Betting Odds Explained & Odds Table - Ultimate Guide (2018 Update)
In this article we explain all you need to know about betting odds including exactly what they are and what they represent, the various formats they can be displayed, an odds table, commonly used terminology and more.
Betting Odds Explained & Odds Conversion Table
Understanding betting odds is extremely important and is one of the first things you should master when entering the gambling world, even before you learn how to place a bet online. By doing so, not only will you be able to identify how likely an outcome is to happen, but also how to calculate the return value for a given stake.
So, how to betting odds work?
What Are Betting Odds?
Betting odds are used to express the likelihood of a given outcome occurring and allow you to determine the expected return from your stake should the predicted outcome become a reality.
It is important to know however that, in almost all cases, the odds provided by bookmakers do net necessarily reflect the true probabilities due to their ‘edge’.
There are three different ways that betting odds can be displayed.
Fractional Odds Explained
Fractional odds are also referred to as British Odds, UK Odds and Traditional Odds. Favoured by bookmakers in the UK and Ireland and most commonly used within horse racing, fractional odds quote the amount that will be paid out, should the bet win, relative to the stake.
Example: For odds of 2/1, for every £1 you place, you will make a profit of £2 (should the bet win) meaning the total return would be £3.
Decimal Odds Explained
Decimal odds are popular with many punters because they are easier to work out manually.
Favoured by bookmakers in continental Europe, Australia, New Zealand and Canada, decimal odds quote the exact amount that will be paid out, should the bet win, including the stake.
Decimal odds are most common on betting exchanges, but all leading online betting sites allow you to view betting odds in this format.
Example: For odds of 5.0, for every £1 you place, you will receive a total return of £5 (5.0 x £1).
American Odds Explained
American odds are also referred to as ‘money lines’. Favoured by American bookmakers, American Odds can be either positive (+) or negative (-) and are based on a 100 take.
- A negative number shows how much you have to stake in order to achieve a profit of $100.
Example: For odds of -150, you would have to stake $150 to get a $100 profit.
- A positive number shows how much profit you will make if you stake $100.
Example: For odds of +150, if you staked $100 then you make $150 profit.
Fractional Odds v Decimal Odds
The key difference between fractional odds and decimal odds is that decimal odds account for your returned stake to give you your ‘total winnings’ whereas fractional odds do not and only give you your potential profit.
Although there is no ‘right’ format to use, there has been a definite upward trend towards the use of decimal odds, for both bookmakers and punters which is very likely to be because they are easier to understand.

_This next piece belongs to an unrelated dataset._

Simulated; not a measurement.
{"formula": "Eu3S4", "space_group": "I-43d", "property": "a lanthanide's 4f levels, the gap with them, and whether a valence holds", "method": {"name": "r²SCAN+U on the 4f shell, starting from the crystal as relaxed in r²SCAN", "program": "our DFT code", "settings": {"U": 5, "valence": 3}, "run_in": "r²SCAN+U, with Eu³⁺ and U = 5 eV", "in_general": "The crystal is recalculated, unmoved, with U on the 4f electrons, their spins usually parallel, without spin–orbit coupling or multiplets. Gaps are mostly too narrow: at U = 5 eV, EuO gets 0.3 eV in its measured cell, against 0.9 measured (Steeneken, arXiv:1203.6771), and less if relaxed without U. Trivalent ions' 4f levels lie too low against anions' states (empty ones by 1.5–2.5 eV in four oxides), widening Ce³⁺'s gaps. Our DFT code or VASP gives the states and their weights on the 4f shell, and our own scripts steer the shell to its valence and read the levels from those weights.", "caveats": ["The ground state's runs didn't search the filling of the open d or f shell, so a state of lower energy, perhaps with a gap, may have been missed."]}, "structure": {"cell": {"a": 8.576}, "sites": [["Eu", "12a", 0.375, 0, 0.25], ["S", "16c", 0.0724, 0.0724, 0.0724]], "relaxed_in": "r²SCAN", "starting_structure": "a measured one from the Crystallography Open Database"}, "values": {"band_gap_with_the_4f_electrons_by_r²SCAN+U_in_eV": null, "position_of_the_highest_filled_4f_level_by_r²SCAN+U_in_eV": null, "position_of_the_lowest_empty_4f_level_by_r²SCAN+U_in_eV": null, "whether_the_4f_shell_keeps_its_valence_in_r²SCAN+U": false}, "notes_on_the_results": {"notes": ["4f levels: our DFT code calculated the crystal again in r²SCAN+U, with U − J = 5 eV on Eu's 4f electrons, which are in the valence, without spin–orbit coupling and without moving an atom. It started Eu as Eu³⁺, 4f⁶, with all 4f spins parallel.", "The shell doesn't keep that count: it gains electrons. It ends with 6.54 electrons an atom, and no levels or gap are given for this valence. That need not happen in the real crystal, since this method binds 4f electrons too strongly, and does the same in Sm metal, which is trivalent.", "Warning: what follows is for the state that it ended in, and doesn't count as a result. The highest filled 4f level is centred 1.1 eV below the Fermi level, and the lowest empty one 4.7 eV above the Fermi level. Band gap with the 4f electrons: none."]}, "run_times": {"this_calculation": ["Our DFT code, r²SCAN+U ground state, after a search of 4f occupations in PBEsol+U (14 atoms, 4×4×4 k-mesh, spin-polarised): 9.6 min on 16 vCPUs (AMD EPYC)."]}}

Ultimately however, it comes down to individual preference and what you are more comfortable with.
You Get To Chose
It is imperative that you understand the odds you are looking at, as not only can it be the difference between a winning a losing bet, but it can also help you recognise value.
The good news is that most, if not all, betting sites nowadays allow you to select which format you’d like the odds to be displayed in. This option is usually found via settings while some bookmakers show a toggle button on every page for quick and easy access.
Odds Conversion Calculator
If you want to convert fractional odds into decimal odds or convert decimal odds into fractional odds then you can use our odds conversion calculator below.
Simply enter the fractional or decimal odds you’d like to convert and our Odds Conversion Calculator will automatically do the work for you.
At A Glance Betting Odds Conversion Table
Below is an ‘at a glance’ odds conversion table. Use this table to convert some of the most common fractional odds, decimal odds and american odds.
Betting Odds Terminology
Odds are expressed in the form of ‘X’ to ‘Y’ where X and Y are numbers. The word ‘to’ is most commonly replaced by either a slash or hyphen although occasionally you may see a colon. For example, 3/1, 3-2 and 3:1 are all interchangeable.
- Odds Against – When the probability of an outcome occurring is greater than 1/1 then this is often referred to as ‘odds against’. In other words, when the potential profit from a bet is greater than the amount staked.
- Odds On – ‘Odds on’ is the opposite of ‘odds against. When the probability of an outcome is less than 1/1 then this is often referred to as ‘odds on’. In other words, when the potential profit from a bet is less than the amount staked.
- Even Money – When the probability of an outcome occurring is exactly 1/1 then this is often referred to as ‘Even Money’ (also known as ‘EVENS’ or ‘EVS’. In other words, when the potential profit from a bet is the same as the amount staked.
Bookmakers use betting odds to translate the probability of a given outcome occurring into a more usable form in order to offer betting.
Grasping this concept and fully understanding how betting odds work will lay the foundation for your betting knowledge and can help you be a more successful bettor.